→ **Your task**
List every company, organization and country that is mentioned by name in the text below about oil prices and spending plans.

→ **Excerpt to read**
'''

In early March 2020, crude oil prices declined to below $40 per barrel for Brent crude as a result of market concerns about the ability of OPEC and Russia to agree on a perceived need to implement further production cuts in response to weaker worldwide demand. VAALCO intends to manage both operating expenses as well as capital expenditure levels in view of the existing and expected pricing environment. In addition, the Company continues to evaluate all uses of cash and whether to pursue growth opportunities in light of ongoing economic conditions. In addition, we will evaluate whether to pursue growth opportunities in light of ongoing economic conditions.

'''

→ **Supplied material**
'''

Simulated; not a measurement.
{"formula": "CePaSi2O8", "space_group": "I-4m2", "property": "refractive index and optical absorption", "method": {"name": "r²SCAN by independent particles, moved to HSE06's gap, without excitons, local fields, phonons or spin–orbit coupling", "program": "dft"}, "notes": ["Coordinates of k are in the reciprocal axes of the conventional cell.", "The remaining notes are on the crystal's structure and ground state.", "Few compounds of Pa have been made, so a missing competing phase is likelier than usual.", "r²SCAN leaves the 4f electron of trivalent Ce at the Fermi level, which can make an insulator a metal. A partly filled 4f shell has several states in r²SCAN, and a calculation can end in one that is up to 0.1 eV per atom above the lowest.", "Beside the open 4f shell of trivalent Ce, Eu or Yb, the gap in r²SCAN usually opens at the 4f levels, and was 4 to 8 times too narrow in our tests on five oxides.", "r²SCAN can choose the wrong magnetic order, or give one to a crystal that really has none."], "caution": "Some of these results are doubtful; see the notes after them.", "structure": {"cell": {"a": 7.042, "c": 6.238}, "sites": [["Ce", "2a", 0, 0, 0], ["Pa", "2c", 0, 0.5, 0.25], ["Si", "2b", 0, 0, 0.5], ["Si", "2d", 0, 0.5, 0.75], ["O", "8i", 0.1837, 0, 0.6616], ["O", "8i", 0.3268, 0, 0.0767]], "relaxed_in": "r²SCAN", "starting_structure": "a calculated one from the Alexandria database"}, "values": {"refractive_index_at_589_nm": null, "onset_of_direct_absorption_at_1_per_μm_eV": null}, "ground_state": {"method": "r²SCAN", "program": "dft", "energy_above_hull_meV_per_atom": 35, "magnetic_order": "ferromagnetic", "kind_of_order_is_decided_in_this_method": false}, "notes_on_the_results": {"notes": ["The unshifted direct gap is under 0.15 eV. The dipoles grow as one over that gap, and a shift doesn't shrink them, so the absorption near the edge can be far too high. So none of the figures in these notes is given as a value.", "Optical spectrum by independent particles, in the DFT code with r²SCAN, without excitons, local fields, phonons or spin–orbit coupling. Every transition is moved up by 1.13 eV, which makes the least direct gap 1.27 eV, as in HSE06. The band gap in HSE06 is 1.22 eV, and without phonons nothing is absorbed between the two.", "The transition across r²SCAN's least direct gap, at a point near k = (0.34, 0.34, 0.5), is weak: its Kane energy 2|p|²/m is 0.01 eV, as a mean over polarisations. No transition at that point up to 3.0 eV higher has a mean Kane energy of 1 eV. But absorption is strong just above that gap, from transitions at other k-points, so this one doesn't describe the edge, which is given no Kane energy.", "Averaged over polarisations, absorption reaches 1 per μm (10⁴ cm⁻¹) at 1.27 eV, which is 0.05 eV above the band gap of 1.22 eV, and 10 per μm at 1.27 eV. At 589 nm (2.10 eV) it is 1.6 per μm.", "Up to 8 eV, the mean ε₂, smoothed by 0.1 eV, has peaks of 11 at 1.3 eV and 3.1 at 5.9 eV.", "With the ions held, the mean permittivity is 5.49 in the static limit, for a long-wave index of 2.34 and a birefringence of 0.636. At 589 nm the mean refractive index is 1.47 (1.31 across c and 1.75 along c), with a birefringence of 0.894. That photon's energy lies above the direct gap, so the index there is the real part of a complex one, and can change fast with the wavelength. The mean index rises by 0.8482 from 656 to 486 nm, for an Abbe number of 0.6, which doesn't count, since the crystal absorbs at or near those wavelengths.", "Sunlight (AM1.5G) offers 39.1 mA/cm² above the band gap of 1.22 eV, of which a film 500 nm thick on a mirror, with no reflection at its front, absorbs 27.3. With only the radiative loss of a perfect absorber with that gap, the film's efficiency would be 22.9%.", "The shift exceeds the gap that it corrects, so the strength of the absorption near the edge is uncertain. In a magnet one shift for all transitions is crude, and those within an ion's own shell, which colour many such crystals, are missing. Its magnetic order, with its orbitals, has less symmetry than the given structure, and so adds to any difference between polarisations. Domains, or warmth, would average that part out. With Pa, spin–orbit coupling could lower the edge by anything from almost nothing to about 1.2 eV, and no value from this spectrum is corrected for that. If p, d or f levels of Pa form a band edge, spin–orbit coupling mixes them, which can brighten a weak or forbidden transition, though not one that parity forbids. r²SCAN misplaces the f levels of Ce and Pa, so the transitions from or to them are unreliable.", "The order of its spins splits polarisations that the given structure makes alike, so the spread of the onsets is unsure, and the birefringence may owe something to that order.", "The remaining notes are on the crystal's structure and ground state.", "A distortion to a lower symmetry shifts atoms by up to 0.01 Å, which is averaged out in the structure that is given."], "on_the_method": {"known_error": "Our tests don't cover a spectrum that fails its checks."}}, "run_times": {"this_property": ["HSE06 single point with band energies (12 atoms, 45 k-points, bands at 7 k-points, spin-polarised): 4.4 min on 16 vCPUs (Intel Xeon).", "r²SCAN single point with independent-particle optics, 2 runs (12 atoms, 256 k-points, spin-polarised): 5.3 min (1 k-point for the optics, 39 empty bands) and 8.3 min (59 empty bands, k·p interpolation between the k-points) on 16 vCPUs (Intel Xeon).", "Together these used 4.8 vCPU-hours."]}}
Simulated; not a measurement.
{"material": "amorphous Si₈₇B₁₃ oxynitride with 31% N", "nominal_atomic_percent": {"B": 4.86, "N": 19.41, "O": 43.21, "Si": 32.52}, "how_its_cells_were_made": "The learned potential PET-MAD-S 1.6 cooled 6 melts of about 99 atoms (starting temperature 4100 to 4400 K) at 110 to 120 K/ps, with its pressure corrected to DFT's, to 45% of their starting temperature, and then to 300 K in a few ps. VASP, in r²SCAN+rVV10 without spin, then relaxed each glass's atoms and volume at 0 K. Springs kept the hot anions from pairing. So fast a quench leaves more disorder than a real glass has, and the composition may really crystallise or unmix.", "caution": "Some of these results are doubtful; see the notes after them.", "cell": "Number 5 of 6. One cell's values scatter about the glass's.", "atoms_in_the_cell": {"B": 5, "N": 19, "O": 41, "Si": 31}, "structure": {"method": "A learned potential's quench, last relaxed in r²SCAN+rVV10 by our DFT code.", "cubic_cell_side_angstrom": 11.001, "positions_angstrom": {"B": [[10.98, 3.97, 10.03], [1.21, 8.87, 6.3], [8.75, 3.72, 8.46], [7.63, 10.03, 5.42], [9.76, 5.06, 3.74]], "N": [[6.53, 9.24, 2.63], [6.72, 0.04, 4.86], [9.31, 5.4, 2.58], [9.92, 4.74, 5.07], [0.8, 0.21, 9.21], [5.46, 0.99, 2.61], [6.59, 6.37, 3.18], [4.7, 2.69, 0.49], [0.87, 5.14, 10.03], [10.85, 0.38, 3.77], [9.25, 7.19, 6.77], [9.11, 9.81, 8.49], [2.66, 6.77, 8.8], [7.09, 8.86, 6.05], [0.51, 5.81, 7.3], [9.83, 4.37, 9.19], [2.1, 7.74, 6.09], [4.8, 4.67, 4.55], [4.53, 8.24, 10.23]], "O": [[3.34, 5.47, 6.74], [2.4, 8.71, 0.78], [8.62, 7.52, 4.25], [8.47, 7.76, 1.63], [0.32, 2.79, 10.59], [2.58, 3.35, 5.74], [10.22, 7.3, 9.2], [0.06, 9.35, 1.91], [10.68, 0.68, 0.86], [4.48, 7.69, 2.0], [3.47, 4.27, 9.6], [2.83, 1.75, 9.77], [0.08, 6.97, 4.77], [2.21, 10.34, 2.87], [3.12, 6.18, 0.35], [6.79, 1.17, 7.25], [8.95, 10.26, 5.31], [7.82, 9.59, 10.99], [2.52, 1.08, 7.24], [7.63, 3.21, 9.04], [4.92, 10.85, 0.18], [5.16, 2.36, 8.83], [4.92, 8.23, 4.59], [3.53, 10.34, 8.96], [7.26, 0.79, 9.75], [7.4, 3.98, 4.7], [8.75, 10.48, 2.23], [1.89, 7.8, 3.15], [10.5, 0.66, 6.71], [0.29, 8.97, 7.34], [4.85, 10.27, 6.44], [2.43, 1.09, 4.64], [8.78, 3.68, 7.09], [2.23, 5.54, 4.43], [9.09, 2.04, 5.02], [4.67, 1.78, 5.82], [6.2, 9.74, 8.98], [1.28, 9.88, 5.4], [4.81, 7.88, 7.38], [9.67, 1.24, 9.28], [6.85, 6.21, 5.82]], "Si": [[6.23, 10.79, 3.29], [10.92, 1.25, 10.36], [3.38, 4.71, 5.28], [5.72, 0.64, 6.13], [2.42, 0.57, 8.77], [4.06, 7.64, 8.74], [4.83, 9.93, 9.87], [10.32, 0.11, 8.24], [5.37, 8.77, 6.09], [6.3, 5.23, 4.55], [4.07, 2.8, 9.98], [9.85, 0.63, 5.2], [5.01, 1.24, 1.08], [8.27, 6.69, 2.85], [10.35, 10.8, 2.2], [8.72, 3.55, 5.5], [9.88, 8.31, 7.95], [5.63, 7.79, 3.13], [3.05, 1.84, 5.91], [7.93, 7.41, 5.72], [10.78, 5.79, 8.88], [3.65, 7.68, 0.64], [1.62, 9.01, 2.15], [10.43, 6.13, 6.0], [1.47, 10.93, 4.19], [6.71, 1.92, 8.72], [7.9, 9.25, 1.56], [1.68, 7.03, 4.53], [2.51, 5.49, 10.03], [2.13, 6.39, 7.19], [7.68, 10.23, 9.51]]}}, "density": {"method": "The volume that VASP's r²SCAN+rVV10 gave after the learned potential's quench.", "known_error": "It was 4% from the measured density (root mean square) in 45 oxide glasses and dense films.", "g_per_cm3": 2.3}, "thermal_conductivity": {"method": "Calculated by the harmonic theory of Allen and Feldman, in r²SCAN+rVV10 without spin, by our plane-wave PAW DFT code. That relaxed the cell's atoms again at its volume, to 0.003 eV/Å, and found its force constants by perturbation theory, at 500 eV and Γ. They were interpolated to 4×4×4 wavevectors, with the long-ranged forces of the Born charges. A mode's diffusivity sums its couplings to the others by the heat flux, and we gave that sum's delta function a Gaussian's standard deviation of 1.7 meV, which is four spacings of the lower half of the modes. The modes have Bose–Einstein statistics, and the structure is frozen at every temperature. Anharmonicity, the long free paths of sound waves, any electrons' heat and a film's interfaces are left out.", "known_error": "It usually reads low, and it failed its check on films. For about 55 bulk oxide glasses at room temperature, it gave a median 0.8 of the measured value, and 0.65 to 1.1 for eight in ten. About a quarter of those were measured as diffusivities, which we multiplied by our own heat capacities. For 19 oxide and nitride films the median was 0.8 too, but that range was 0.5 to 1.6, and it predicted the changes between one laboratory's films no better than assuming none. In–Zn and In–Ga–Zn oxides read 0.45 to 0.75, and no oxide of Hf or Zr could be checked. Other temperatures are nearly unchecked, and the cold values can be much lower still, as Si₃N₄'s was at 100 K.", "at_300_k_w_per_m_k": 0.903, "along_x_y_and_z_at_300_k_w_per_m_k": [0.918, 0.948, 0.843], "by_temperature_w_per_m_k": {"100 K": 0.398, "150 K": 0.588, "200 K": 0.725, "250 K": 0.826, "300 K": 0.903, "400 K": 1.01, "500 K": 1.08, "600 K": 1.12}}, "dielectric_response": {"method": "Perturbation theory in r²SCAN+rVV10 by our DFT code, on a shifted 2×2×2 mesh, with the ions' part from the harmonic modes at Γ. One soft mode can dominate that part in a cell.", "known_error": "These weren't themselves checked against measurements. In 356 oxide cells both constants were a median 2% above those of a method in VASP, whose static constant erred by about 25% against measured oxides. That one was 1.6 to 1.8 times too high for five of nine films with much La or Zr, and only 0.4 to 0.6 of the four highest measured constants, those of Nb₂O₅, SrTa₂O₆, LaLuO₃ and a bismuth borate.", "electronic_dielectric_constant": 2.55, "static_dielectric_constant": 4.59, "mean_born_charges_e": {"B": 1.98, "N": -1.92, "O": -1.73, "Si": 3.14}}, "notes_on_the_results": {"caution": ["In this cell, as last relaxed in r²SCAN+rVV10 by our DFT code, boron has only two neighbours within 2 Å at 1 of 5 sites. The learned potential's fast quench often leaves such atoms, which a real glass needn't have. In r²SCAN+rVV10, cells with them typically have a harmonic mode at 1,800 to 2,100 cm⁻¹, which cells without them lack."]}, "run_times": ["r²SCAN+rVV10 relaxation, perturbation theory with a field and Allen–Feldman sums in our DFT code (96 atoms): 442 s on 16 vCPUs (AMD EPYC)."]}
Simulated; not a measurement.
{"formula": "CuAuAl2Te4", "space_group": "I-4", "property": "surface energy and band edges", "of": {"face": "(1 0 1)", "terminations": ["Cu, with Te at 0.65 Å beneath it as cut", "Te, with Al at 0.64 Å beneath it as cut"]}, "method": {"name": "r²SCAN+rVV10 on a slab, with HSE06 for the band edges that are marked so", "program": "dft", "known_error": "In our tests on ten faces, ionisation energies were on average 0.4 eV off in HSE06 and 0.8 in r²SCAN, and up to 1.1 and 1.7 too low (MgO), and seven faces' affinities 0.3 and 0.4 eV off on average, and up to 0.9 and 1.2; the surface energy is untested."}, "notes": ["The cut breaks 4.8 Cu–Te (2.57 Å), 2.4 Al–Te (2.63 Å) and 2.4 Au–Te (2.72 Å) bonds per nm², for the two new faces together.", "The slab's two sides differ, so its energy and stress are their means, and any pair of numbers is in the order of the terminations.", "The slab is bare and stoichiometric. A learned potential (PET-OMat) chose its cut and starting positions, from which r²SCAN+rVV10 relaxed it, with its middle held. A reconstruction may have been missed.", "The remaining notes are on the crystal's structure and ground state.", "r²SCAN+rVV10 puts Cu's and Ag's filled d levels too high, so such a compound's gap is typically 0.6 to 1.1 eV too narrow, and can close.", "With spin–orbit coupling a gap in r²SCAN+rVV10 is usually too narrow, so it needn't be nearer the real one than the gap without."], "caution": "Some of these results are doubtful; see the notes after them.", "values": {"mean_surface_energy_J_per_m2": 0.42, "ionisation_energy_eV": [4.95, 5.23], "electron_affinity_eV": [3.66, 3.94], "ionisation_energy_hse06_eV": [5.29, 5.6], "electron_affinity_hse06_eV": [3.5, 3.8], "mean_tensile_surface_stress_averaged_over_directions_N_per_m": 0.3, "outer_atoms_move_out_from_slab_middle_A": [{"Cu": -1.22}, {"Te": -0.09}]}, "structure": {"cell": {"a": 6.12, "c": 12.072}, "sites": [["Cu", "2a", 0, 0, 0], ["Au", "2c", 0, 0.5, 0.25], ["Al", "2b", 0, 0, 0.5], ["Al", "2d", 0, 0.5, 0.75], ["Te", "8g", 0.2388, 0.2521, 0.88]], "relaxed_in": "r²SCAN+rVV10", "starting_structure": "a calculated one from the Open Quantum Materials Database", "slab": {"atoms": 32, "thickness_A": 21.8, "surface_cell": {"a": 6.12, "b": 7.43, "gamma": 114.3}}}, "ground_state": {"method": "r²SCAN+rVV10", "program": "dft", "energy_above_hull_meV_per_atom": 24, "magnetic_order": "none"}, "notes_on_the_results": {"notes": ["Relaxing forms new Au–Al bonds of 2.64 Å.", "It moves Cu atoms by up to 1.5 Å, so the values are of a face that has rearranged, and may no longer end as it was cut.", "The values leave out spin–orbit coupling, which takes the crystal's gap from 1.29 to 1.14 eV, and can move both band edges.", "Another cut of this face, which the learned potential puts about as low or lower, wasn't calculated to the end or failed a check."]}, "run_times": {"this_property": ["The learned potential PET-OMat, first guess at the structure, which DFT may not use (8 atoms): 10 s on 4 vCPUs (AMD EPYC).", "The learned potential PET-OMat, screening and relaxations of candidate slabs, 4 runs (at most 128 atoms): from 31 s (1 face) to 4.4 min (14 faces) on 16 vCPUs, summing to 7.6 min.", "r²SCAN+rVV10 single point, 17 runs: from 12 s (8 atoms, 160 k-points) to 1.9 min (40 atoms, 56 k-points, cell with vacuum) on 16 vCPUs (AMD EPYC), summing to 10 min.", "r²SCAN+rVV10 single point, 5 runs: from 12 s (8 atoms, 54 k-points) to 24 s (24 atoms, 4 k-points, cell with vacuum) on 4 vCPUs (AMD EPYC), summing to 91 s.", "r²SCAN+rVV10 relaxation in a fixed cell, 8 runs (cell with vacuum): from 24 s (24 atoms, 9 k-points, 5 steps) to 3.0 min (64 atoms, 8 k-points, 9 steps) on 16 vCPUs (AMD EPYC), summing to 7.5 min.", "r²SCAN+rVV10 single point with band energies, 4 runs (cell with vacuum): from 48 s (32 atoms, 12 k-points, bands at 20 k-points) to 2.9 min (64 atoms, 10 k-points, bands at 17 k-points) on 16 vCPUs (AMD EPYC), summing to 5.8 min.", "r²SCAN+rVV10 single point with band energies, 2 runs (8 atoms, bands at 1 k-point): 8 s (32 k-points) and 10 s (75 k-points) on 4 vCPUs (AMD EPYC).", "HSE06 single point with band energies (8 atoms, 75 k-points, bands at 4 k-points): 38 s on 16 vCPUs (AMD EPYC).", "HSE06 single point, 2 runs (cell with vacuum): 31 s (24 atoms, 4 k-points) and 1.8 min (40 atoms, 3 k-points) on 16 vCPUs (AMD EPYC).", "Together these used 9.2 vCPU-hours.", "These runs were for 5 cuts of its faces together."]}}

'''

→ **Your solution**
- OPEC
- Russia
- VAALCO